From single-scale turbulence models to multiple-scale and subgrid-scale models by Fourier transform

Abstract

A theoretical method based on mathematical physics formalism that allows transposition of turbulence modeling methods from URANS (unsteady Reynolds averaged Navier–Stokes) models, to multiple-scale models and large eddy simulations (LES) is presented. The method is based on the spectral Fourier transform of the dynamic equation of the two-point fluctuating velocity correlations with an extension to the case of non-homogenous turbulence. The resulting equation describes the evolution of the spectral velocity correlation tensor in wave vector space. Then, we show that the full wave number integration of the spectral equation allows one to recover usual one-point statistical closure whereas the partial integration based on spectrum splitting gives rise to partial integrated transport models (PITM). This latter approach, depending on the type of spectral partitioning used, can yield either a statistical multiple-scale model or subfilter transport models used in LES or hybrid methods, providing some appropriate approximations are made.
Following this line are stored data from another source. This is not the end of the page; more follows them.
O 1.599 10.546 6.83
O 4.094 10.546 6.83
O -2.847 13.135 6.878
O 2.846 13.135 6.878
Ti -2.848 9.091 7.222
Ti 2.847 9.09 7.222
O -4.323 7.854 7.552
O -1.37 7.853 7.551
O 1.37 7.853 7.551
O 4.323 7.854 7.552
Mn -2.846 11.545 7.821
Mn 2.847 11.545 7.821
Mn 0 6.659 8.019
Mn 0 16.511 8.02
O -1.339 5.296 8.241
O 1.339 5.296 8.241
O -1.339 15.15 8.24
O 1.338 15.15 8.241
Ti -2.847 14.032 8.61
Ti 2.847 14.032 8.611
O -2.847 9.834 8.923
O 2.847 9.834 8.923
O -4.135 12.411 8.912
O -1.559 12.41 8.912
O 1.559 12.41 8.912
O 4.134 12.411 8.912
Ba 0 0.114 9.08
Ba 0 9.967 9.08
O 0.018 7.06 9.791
O -0.004 16.937 9.784
Ba -2.848 7.215 9.876
Ba 2.847 7.241 9.895
Ba -0.019 4.16 10.493
Ba 0.02 14.017 10.484
O -2.865 14.343 10.608
O 2.847 14.326 10.562
Ba -2.854 11.423 11.257
Ba 2.85 11.441 11.257
O -0.002 1.546 11.548
O -4.422 8.949 11.527
O -1.279 8.942 11.483
O 1.271 8.938 11.515
O 4.419 8.942 11.525
O 0.001 11.398 11.517
Ti 0.011 7.409 11.763
Ti -0.02 17.282 11.76
O -1.433 6.215 12.136
O -1.434 16.05 12.148
O 1.451 16.087 12.14
O 1.474 6.227 12.233
Mn -2.84 4.939 12.519
Mn -2.832 14.748 12.462
Mn -0.007 0.019 12.611
Mn -0.017 9.865 12.566
O -1.476 13.449 12.82
O -1.481 3.62 12.869
O 1.486 3.624 12.874
O 1.468 13.49 12.876
Ti -0.002 12.274 13.446
Ti 0.001 2.452 13.468
O -0.05 8.172 13.541
Ba -2.85 8.349 13.584
O -1.315 10.771 13.635
O 1.292 10.784 13.642
O -0.003 18.004 13.587
Ba 2.788 8.458 13.729
O -4.398 10.774 13.672
O 4.388 10.791 13.672
O -2.838 5.436 14.331
O -2.655 15.073 14.432
Ba 0.083 15.396 14.407
Ba -0.067 5.612 14.516
H 2.597 5.931 14.991
Ba -2.837 12.452 15.017
Ba 2.848 12.545 14.997
O -0.006 3.055 15.173
O -0.013 12.887 15.152
O 1.855 7.027 15.858
H 2.137 6.978 16.773

A (01-12) slab with H2O added as an adsorbate (16 Ba, 2 H, 8 Mn, 49 O and 8 Ti atoms), relaxed in r2SCAN+U with the first 22 atoms held:
83
Lattice="5.6936 9.8532 0 -5.6936 9.8532 0 0 0 24.4243" pbc="T T F"
O 0 3.003 6.73
O 0.001 12.856 6.729
Ba -2.846 12.574 6.913
Ba 2.847 12.574 6.913
O -2.847 5.459 7.582
Ba 0 5.524 7.552
O 2.847 5.459 7.582
Ba 0 15.378 7.551
O -4.393 10.734 8.298
O -1.3 10.734 8.298
O 1.301 10.733 8.298
O 4.393 10.734 8.298
Ti 0.001 2.388 8.446
O 0 8.152 8.432
Ba -2.847 8.295 8.352
Ba 2.847 8.296 8.351
Ti 0 12.241 8.447
O 0 18.005 8.432
O -1.469 3.623 9.002
O 1.469 3.623 9.002
O -1.469 13.476 9.001
O 1.469 13.476 9.001
Mn 0.001 0 9.38
Mn 2.844 4.923 9.398
Mn 0.001 9.834 9.37
Mn 2.843 14.773 9.394
O -1.442 6.186 9.832
O 1.45 6.196 9.82
O -1.443 16.056 9.809
O 1.441 16.057 9.803
Ti -0.003 17.26 10.219
Ti 0.003 7.395 10.296
O 0.001 1.553 10.405
O 0.001 11.403 10.404
O -4.415 8.932 10.463
O -1.279 8.928 10.465
O 1.288 8.932 10.466
O 4.416 8.93 10.462
Ba -2.826 11.412 10.683
Ba 2.838 11.403 10.676
O 2.792 14.238 11.349
Ba 0.009 4.114 11.432
Ba -0.027 13.954 11.43
O -2.83 14.26 11.368
Ba -2.836 7.19 12.05
Ba 2.841 7.186 12.069
O 0.029 7.099 12.188
O -0.012 16.917 12.157
Ba 0.052 0.124 12.898
Ba 0.01 9.891 12.927
O -2.83 9.795 13.033
O 4.119 12.388 13.049
O 2.912 9.78 13.076
O 1.551 12.337 13.058
O -4.119 12.362 13.059
O -1.54 12.363 13.061
Ti -2.845 13.979 13.342
Ti 2.803 13.983 13.292
O -1.406 5.276 13.527
O 1.337 5.221 13.655
O -1.356 15.142 13.715
O 1.301 15.098 13.683
Mn 0.012 16.471 13.885
Mn -0.11 6.484 14.041
Mn -2.83 11.497 14.163
Mn 2.851 11.541 14.157
O -4.306 7.799 14.374
O -1.375 7.803 14.422
O 4.368 7.827 14.453
O 1.531 7.663 14.612
Ti -2.854 9.035 14.721
Ti 3.042 9.144 14.79
H 1.967 6.862 14.942
O -4.068 10.483 15.144
O -1.574 10.495 15.129
O 1.643 10.48 15.143
O -2.824 13.087 15.1
O 2.82 13.117 15.079
O 4.166 10.574 15.167
Ba 0.028 3.119 15.281
Ba -0.012 12.77 15.261
O -0.11 5.809 15.796
H -0.771 6.344 16.249

A (01-12) slab (16 Ba, 8 Mn, 48 O and 8 Ti atoms), relaxed in r2SCAN+U with the first 22 atoms held:
80
Lattice="5.6936 9.8532 0 -5.6936 9.8532 0 0 0 24.4243" pbc="T T F"
O 0 3.003 6.73
O 0.001 12.856 6.729
Ba -2.846 12.574 6.913
Ba 2.847 12.574 6.913
O -2.847 5.459 7.582
Ba 0 5.524 7.552
O 2.847 5.459 7.582
Ba 0 15.378 7.551
O -4.393 10.734 8.298
O -1.3 10.734 8.298
O 1.301 10.733 8.298
O 4.393 10.734 8.298
Ti 0.001 2.388 8.446
O 0 8.152 8.432
Ba -2.847 8.295 8.352
Ba 2.847 8.296 8.351
Ti 0 12.241 8.447
O 0 18.005 8.432
O -1.469 3.623 9.002
O 1.469 3.623 9.002
O -1.469 13.476 9.001
O 1.469 13.476 9.001
Mn -2.844 4.92 9.388
Mn 2.844 4.924 9.392
Mn 0.002 9.831 9.369
Mn 5.692 9.852 9.385
O -1.46 6.18 9.798
O 1.458 6.188 9.789
O 1.445 16.047 9.812
O -1.44 16.052 9.806
Ti 0.001 17.25 10.22
Ti -0.001 7.38 10.269
O -0.003 1.55 10.411
O 0.003 11.407 10.407
O -4.421 8.926 10.476
O -1.287 8.938 10.459
O 1.294 8.938 10.458
O 4.416 8.924 10.475
Ba -2.831 11.42 10.685
Ba 2.831 11.401 10.693
O 2.84 14.229 11.433
O -2.843 14.281 11.401
Ba 0.004 4.126 11.463
Ba -0.004 13.941 11.454
Ba 2.813 7.149 12.046
O 0.003 7.062 12.069
Ba -2.812 7.161 12.064
O -0.004 16.872 12.153
Ba 0.031 0.058 12.89
Ba -0.027 9.871 12.879
O -2.843 9.791 13.039
O 2.843 9.78 13.134
O 1.534 12.268 13.132
O 4.136 12.293 13.125
O -4.135 12.367 13.065
O -1.549 12.354 13.071
Ti -2.851 13.992 13.377
Ti 2.855 13.994 13.397
O -1.319 15.099 13.745
O 1.322 15.085 13.74
O -1.362 5.196 13.765
O 1.354 5.219 13.769
Mn 0.024 16.458 13.889
Mn -0.015 6.57 14.077
Mn -2.848 11.487 14.16
Mn 2.842 11.492 14.197
O -4.335 7.808 14.366
O 4.347 7.813 14.403
O -1.429 7.815 14.461
O 1.403 7.826 14.501
Ti 2.862 8.903 14.75
Ti -2.838 9.022 14.729
O -4.121 10.514 15.13
O -1.595 10.497 15.139
O -2.837 13.072 15.118
O 2.829 13.075 15.124
Ba -0.054 12.85 15.249
Ba 0.056 2.996 15.259
O 1.773 10.479 15.407
O 3.963 10.498 15.384

A (01-12) slab with NH3 added as an adsorbate (16 Ba, 3 H, 8 Mn, 1 N, 48 O and 8 Ti atoms), relaxed in r2SCAN+U with the first 22 atoms held:
84
Lattice="5.6936 9.8532 0 -5.6936 9.8532 0 0 0 24.4243" pbc="T T F"
O 0 3.003 6.73
O 0.001 12.856 6.729
Ba -2.846 12.574 6.913
Ba 2.847 12.574 6.913
O -2.847 5.459 7.582
Ba 0 5.524 7.552
O 2.847 5.459 7.582
Ba 0 15.378 7.551
O -4.393 10.734 8.298
O -1.3 10.734 8.298
O 1.301 10.733 8.298
O 4.393 10.734 8.298
Ti 0.001 2.388 8.446
O 0 8.152 8.432
Ba -2.847 8.295 8.352
Ba 2.847 8.296 8.351
Ti 0 12.241 8.447
O 0 18.005 8.432
O -1.469 3.623 9.002
O 1.469 3.623 9.002
O -1.469 13.476 9.001
O 1.469 13.476 9.001
Mn 0 0.001 9.383
Mn 0 9.854 9.383
Mn -2.847 14.773 9.402
Mn 2.847 14.777 9.399
O -1.445 6.201 9.801
O 1.442 6.201 9.801
O -1.442 16.054 9.8
O 1.445 16.055 9.801
Ti 0 7.404 10.216
Ti -0.002 17.257 10.216
O -0.002 1.552 10.405
O 0.001 11.405 10.406
O -4.415 8.926 10.462
O -1.279 8.926 10.462
O 1.278 8.925 10.464
O 4.415 8.925 10.463
Ba -2.847 11.416 10.708
Ba 2.848 11.418 10.704
O -2.846 14.283 11.376
O 2.847 14.284 11.39
Ba 0.004 4.108 11.453
Ba -0.003 13.962 11.452
O -0.002 7.036 12.147
Ba -2.849 7.2 12.068
Ba 2.846 7.165 12.061
O -0.004 16.885 12.144
Ba 0.017 0.065 12.934
Ba -0.016 9.921 12.932
O 2.848 9.808 13.035
O -2.848 9.83 13.057
O -4.137 12.382 13.057
O -1.558 12.38 13.061
O 1.559 12.376 13.071
O 4.134 12.376 13.073
Ti -2.844 13.979 13.381
Ti 2.847 14.002 13.368
O -1.333 5.264 13.726
O 1.326 5.262 13.721
O -1.33 15.114 13.721
O 1.33 15.115 13.724
Mn 0.008 6.621 13.885
Mn -0.004 16.477 13.885
Mn -2.853 11.474 14.156
Mn 2.846 11.508 14.173
O -4.327 7.816 14.372
O -1.373 7.819 14.38
O 1.366 7.816 14.379
O 4.324 7.816 14.382
Ti 2.847 9.04 14.705
Ti -2.837 8.997 14.789
O -4.113 10.527 15.143
O 1.597 10.501 15.144
O -2.85 13.097 15.105
O 2.844 13.098 15.115
Ba 0.011 2.949 15.224
O -1.596 10.517 15.153
O 4.091 10.499 15.15
Ba -0.01 12.802 15.221
N -2.975 8.619 16.994
H -3.954 8.724 17.233
H -2.623 7.744 17.36
H -2.46 9.391 17.402

A (01-12) slab with NH3 added as an adsorbate (16 Ba, 3 H, 8 Mn, 1 N, 48 O and 8 Ti atoms), relaxed in r2SCAN+U with the first 32 atoms held:
84
Lattice="5.6936 9.8532 0 -5.6936 9.8532 0 0 0 24.4243" pbc="T T F"
Ba 0 2.971 6.729
Ba 0 12.825 6.729
O -4.094 10.546 6.829
O -1.599 10.546 6.83
O 1.599 10.546 6.83
O 4.094 10.546 6.83
O -2.847 13.135 6.878
O 2.846 13.135 6.878
Ti -2.848 9.091 7.222
Ti 2.847 9.09 7.222
O -4.323 7.854 7.552
O -1.37 7.853 7.551
O 1.37 7.853 7.551
O 4.323 7.854 7.552
Mn -2.846 11.545 7.821
Mn 2.847 11.545 7.821
Mn 0 6.659 8.019
Mn 0 16.511 8.02
O -1.339 5.296 8.241
O 1.339 5.296 8.241
O -1.339 15.15 8.24
O 1.338 15.15 8.241
Ti -2.847 14.032 8.61
Ti 2.847 14.032 8.611
O -2.847 9.834 8.923
O 2.847 9.834 8.923
O -4.135 12.411 8.912
O -1.559 12.41 8.912
O 1.559 12.41 8.912
O 4.134 12.411 8.912
Ba 0 0.114 9.08
Ba 0 9.967 9.08
O -0.001 7.091 9.784
O -0.001 16.94 9.783
Ba -2.849 7.213 9.867
Ba 2.846 7.211 9.87
Ba 0.001 4.161 10.484
Ba -0.001 14.018 10.48
O -2.844 14.322 10.565
O 2.847 14.33 10.56
Ba -2.849 11.457 11.263
Ba 2.849 11.453 11.259
O -0.001 1.549 11.548
O -4.419 8.948 11.525
O 1.276 8.947 11.532
O 4.417 8.948 11.524
O -1.274 8.95 11.532
O 0.006 11.407 11.561
Ti -0.004 7.428 11.739
Ti -0.003 17.279 11.739
O -1.441 6.232 12.139
O 1.439 6.231 12.139
O -1.439 16.079 12.139
O 1.439 16.083 12.138
Mn -2.848 4.945 12.523
Mn 2.843 4.942 12.536
Mn -0.002 0.017 12.608
Mn 0.004 9.868 12.618
O -1.472 3.636 12.877
O 1.466 3.638 12.879
O -1.466 13.489 12.905
O 1.469 13.489 12.873
Ti 0.003 2.431 13.467
Ti -0.002 12.291 13.455
O -0.004 8.162 13.599
Ba -2.861 8.343 13.603
Ba 2.85 8.348 13.602
O -0.002 18.01 13.585
O -4.392 10.781 13.667
O -1.291 10.782 13.677
O 1.302 10.777 13.681
O 4.391 10.783 13.668
O -2.851 5.443 14.324
O 2.842 5.457 14.328
Ba 0.006 5.548 14.391
Ba -0.01 15.402 14.395
Ba 2.854 12.572 14.997
Ba -2.871 12.509 15.054
O -0.004 3.051 15.176
O 0.05 12.896 15.192
H -0.85 9.985 15.962
H -0.456 11.473 16.375
N -1.052 10.686 16.671
H -0.71 10.34 17.56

Closure hypotheses underlying these models are then discussed by reference to physical considerations with emphasis on identification of tensorial fluxes that represent turbulent energy transfer or dissipation. Some experiments such as the homogeneous axisymmetric contraction, the decay of isotropic turbulence, the pulsed turbulent channel flow and a wall injection induced flow are then considered as typical possible applications for illustrating the potentials of these models.